C++ Limitation Workaround Examples

If your shared library contains data types or language features not supported by the MATLAB® interface to C++ libraries, you might be able to include this functionality by creating a wrapper header file. This topic provides examples for some limitations. For more information, see Limitations to C/C++ Support.

To run the workaround examples on Windows®:

  • Copy the C++ header file statements into .hpp files.

  • Copy the source code into .cpp files and build, using instructions in Build Example Shared Library Files on Windows.

  • Execute the MATLAB code to build the interface.

  • If required, edit the library definition file.

  • Execute the MATLAB code to test the functionality.

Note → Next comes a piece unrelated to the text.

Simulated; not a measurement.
{"formula": "YCu3Ga2", "space_group": "Cmmm", "property": "electric field gradients and quadrupole couplings", "method": {"name": "r²SCAN", "program": "dft", "known_error": "In our tests on 74 crystals, 83 quadrupole couplings of various elements lay typically 10% from the measured ones, and within 25% four times in five, though small ones can be far off."}, "notes": ["The gradients are for atoms at rest. Vzz is the tensor's principal value of largest size. A coupling is the size of eQVzz/h, for the isotope's tabulated quadrupole moment Q (Stone, IAEA, INDC(NDS)-0833, 2021). A site's number counts its element's sites in the structure's order."], "caution": "Some of these results are doubtful; see the notes after them.", "structure": {"cell": {"a": 5.181, "b": 8.74, "c": 4.096}, "sites": [["Y", "2a", 0, 0, 0], ["Cu", "2c", 0.5, 0, 0.5], ["Cu", "4i", 0, 0.3377, 0], ["Ga", "4f", 0.25, 0.25, 0.5]], "relaxed_in": "r²SCAN", "starting_structure": "a calculated one, made by putting other elements into a structure from the Materials Project or the Crystallography Open Database and relaxing it with the learned potential PET-OMat"}, "values": {"sites": {"Y": {"Vzz_1e21_V_per_m2": 4.6, "asymmetry": 0.39}, "Cu1": {"Vzz_1e21_V_per_m2": -3.95, "asymmetry": 0.08, "Vzz_axis": "along c", "isotope": "63Cu", "quadrupole_coupling_size_MHz": 21.0, "highest_NQR_line_MHz": 10.5}, "Cu2": {"Vzz_1e21_V_per_m2": 2.53, "asymmetry": 0.47, "Vzz_axis": "along a", "isotope": "63Cu", "quadrupole_coupling_size_MHz": 13.5, "highest_NQR_line_MHz": 6.97}, "Ga": {"Vzz_1e21_V_per_m2": 3.58, "asymmetry": 0.42, "isotope": "69Ga", "quadrupole_coupling_size_MHz": 14.8, "highest_NQR_line_MHz": 7.62}}}, "ground_state": {"method": "r²SCAN", "program": "dft", "energy_above_hull_meV_per_atom": 0, "magnetic_order": "none"}, "notes_on_the_results": {"notes": ["By Löwdin's projections, Cu1's d orbitals hold 9.71 electrons, and dxy + dx²−y² − (dxz + dyz)/2 − dz² is −0.04, with z along the axis of Vzz; Cu2's d orbitals hold 9.71 electrons, and dxy + dx²−y² − (dxz + dyz)/2 − dz² is +0.01, with z along the axis of Vzz. These counts move charge from anions to cations, so they compare only between sites with like neighbours, and to about 0.03 electron. A positive imbalance makes Vzz more positive, but uneven p orbitals, which aren't counted, often outweigh it.", "At Y and Ga, a coarser mesh of k-points may change the gradient by up to a quarter, or by 0.04 × 10²¹ V/m² where it is small.", "The remaining notes are on the crystal's structure and ground state.", "Learned potentials relaxed some other structures of this formula and put them higher, and DFT didn't calculate them, so one may still be lower."]}, "run_times": {"this_property": ["r²SCAN single point with electric field gradients (6 atoms, 4,352 k-points): 22 s on 16 vCPUs (AMD EPYC).", "r²SCAN single point with electric field gradients (6 atoms, 1,920 k-points): 37 s on 4 vCPUs (AMD EPYC).", "r²SCAN single point (6 atoms, 1,000 k-points): 33 s on 4 vCPUs (AMD EPYC).", "Together these used 11 vCPU-minutes."]}}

Class Objects in std Namespace

A MATLAB interface to a C++ library does not include functions that use objects defined in the std namespace. For example, the functions in this Student.hpp header file pass std::stack objects. If you build the MATLAB interface, functions readStudents and getStudents are not included.

#ifndef STUDENT_HEADER
#define STUDENT_HEADER

#include <stack>

#ifdef _WIN32
#ifdef EXPORT
#define DLL_EXPORT __declspec(dllexport)
#else
#define DLL_EXPORT __declspec(dllimport)
#endif
#else
#define DLL_EXPORT __attribute__((visibility ("default")))
#endif

class DLL_EXPORT Student {
    int rollNumber;
public:
    Student();
    Student(int rollNo);
    int getRollNumber();
};

DLL_EXPORT void readStudents(const std::stack<Student>& students);

DLL_EXPORT std::stack<Student> getStudents(int size);

#endif
  1. To run this example on Windows, create the Student.lib and Student.dll files from this Student.cpp source file, using Build Example Shared Library Files on Windows.

    #define EXPORT
    
    #include "Student.hpp"
    
    
    Student::Student() : rollNumber(0) {}
    
    Student::Student(int rollNo) : rollNumber(rollNo) {}
    
    int Student::getRollNumber() {
        return rollNumber;
    }
    
    DLL_EXPORT void readStudents(const std::stack<Student>& students) {
    }
    
    DLL_EXPORT std::stack<Student> getStudents(int size) {
        std::stack<Student> students;
        for (int i = 0; i < size; i++) {
            students.push(Student(i+1));
        }
        return students;
    }
  2. Create the Student.hpp header file and put it with the Student.dll shared library file in a folder identified as rtpath.

  3. Create a class CStack to represent an std::stack object. Put this definition in a header file CStack.hpp.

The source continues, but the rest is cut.